Reputation:
I got this code in this website NTP
<h5>Soundbooster</h5> <br><br>
<p class="details">
<b>Filtro attuale</b>
</p>
<blockquote>
<p>
<b>Catalogo:</b>
Aliant</br>
<b>Marca e Modello:</b>
Mazda - 3 </br>
<b>Versione:</b>
(3th gen) 2013-now (Petrol)
</p>
</blockquote>
And I am trying to extract the element "Mazda - 3" and I am unable to get it, it return blank. In the code, the "Mazda - 3" part is in brand value. I get the name and the version value.

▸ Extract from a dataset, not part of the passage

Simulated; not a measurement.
{"formula": "PtSnSe4", "space_group": "P2/m", "property": "spin–orbit splittings at the band edges", "method": {"name": "r²SCAN with spin–orbit coupling", "program": "dft", "known_error": "In our tests on 11 semiconductors with no atom heavier than tellurium, r²SCAN's split-off energies were typically 5% under the measured ones (in Carrier and Wei, arXiv:cond-mat/0403409), while its gaps are usually too narrow, and its spin splittings have had only one test against measurement (Sakano et al., arXiv:1205.3005)."}, "notes": ["The bands, and so the gap, were made self-consistent with spin–orbit coupling, with no atom moved.", "The crystal has an inversion, which with time reversal keeps every level twofold, so no band's spins are split.", "Coordinates of k are in the reciprocal axes of the conventional cell."], "caution": "The crystal's structure or ground state is in some doubt; see the notes after the results.", "structure": {"cell": {"a": 6.519, "b": 3.78, "c": 5.784, "beta": 91.2}, "sites": [["Pt", "1a", 0, 0, 0], ["Sn", "1e", 0.5, 0.5, 0], ["Se", "2m", 0.3171, 0, 0.2601], ["Se", "2n", 0.1432, 0.5, 0.763]], "relaxed_in": "r²SCAN+rVV10", "starting_structure": "a calculated one from the Open Quantum Materials Database"}, "values": {"r²SCAN_gap_without_the_coupling_eV": 0.55, "r²SCAN_gap_with_the_coupling_eV": 0.53, "valence_top_at": "Γ", "conduction_bottom_at": "near k = (0.2, 0.27, −0.18)", "valence_spin_splitting_meV": 0, "valence_spin_splitting_coefficient_α_eV_Å": 0, "conduction_spin_splitting_meV": 0, "conduction_spin_splitting_coefficient_α_eV_Å": 0}, "ground_state": {"method": "r²SCAN+rVV10", "program": "dft", "energy_above_hull_meV_per_atom": 13, "magnetic_order": "none"}, "notes_on_the_results": {"notes": ["Without the coupling, neither edge is a threefold level that lies clear of the other bands, so no split-off energy is given.", "The remaining notes are on the crystal's structure and ground state.", "The crystal's relaxation moved far from the starting structure.", "The crystal lies 13 meV per atom above another structure of this formula, one from our own calculations in space group P-1.", "At its size, the gap in r²SCAN+rVV10 is typically 20 to 40% too narrow, by our tests, and can be under half the real one."]}, "run_times": {"this_property": ["r²SCAN single point, 2 runs (6 atoms): 7 s (60 k-points) and 14 s (280 k-points) on 4 vCPUs (AMD EPYC).", "r²SCAN single point with band energies (6 atoms, 168 k-points, bands at 223 k-points): 7 s on 16 vCPUs (AMD EPYC).", "r²SCAN single point with band energies, 3 runs (6 atoms, 168 k-points): from 11 s (bands at 45 k-points) to 12 s (bands at 17 k-points) on 4 vCPUs (AMD EPYC), summing to 34 s.", "r²SCAN+SOC single point with band energies (6 atoms, 96 k-points, with a search for the band edges over many further k-points): 15 s on 16 vCPUs (AMD EPYC).", "Together these used 9.5 vCPU-minutes."]}}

This is how I implemented:
for ntp in response.css('div.content-1col-nobox'):
name = ntp.xpath('normalize-space(//h5/text())').extract_first()
brand = ntp.xpath('normalize-space(//blockquote/p//text()[4])').extract_first()
version = ntp.xpath('normalize-space(//div/blockquote[1]/p//text()[6])').extract_first()
result = ("{} {} - {}".format(name, brand, version))
This post is related to this one, it work there, but I realized that I get only part of the data. See here: Scrapy add.xpath or join xpath
Can anybody help me please.
Thank you in advance.
Upvotes: 0
Views: 51
Reputation: 10666
I'm not sure what ntp
is in your code but this should work:
brand = ntp.xpath('.//b[.="Marca e Modello:"]/following-sibling::text()[1]').extract_first()
Upvotes: 1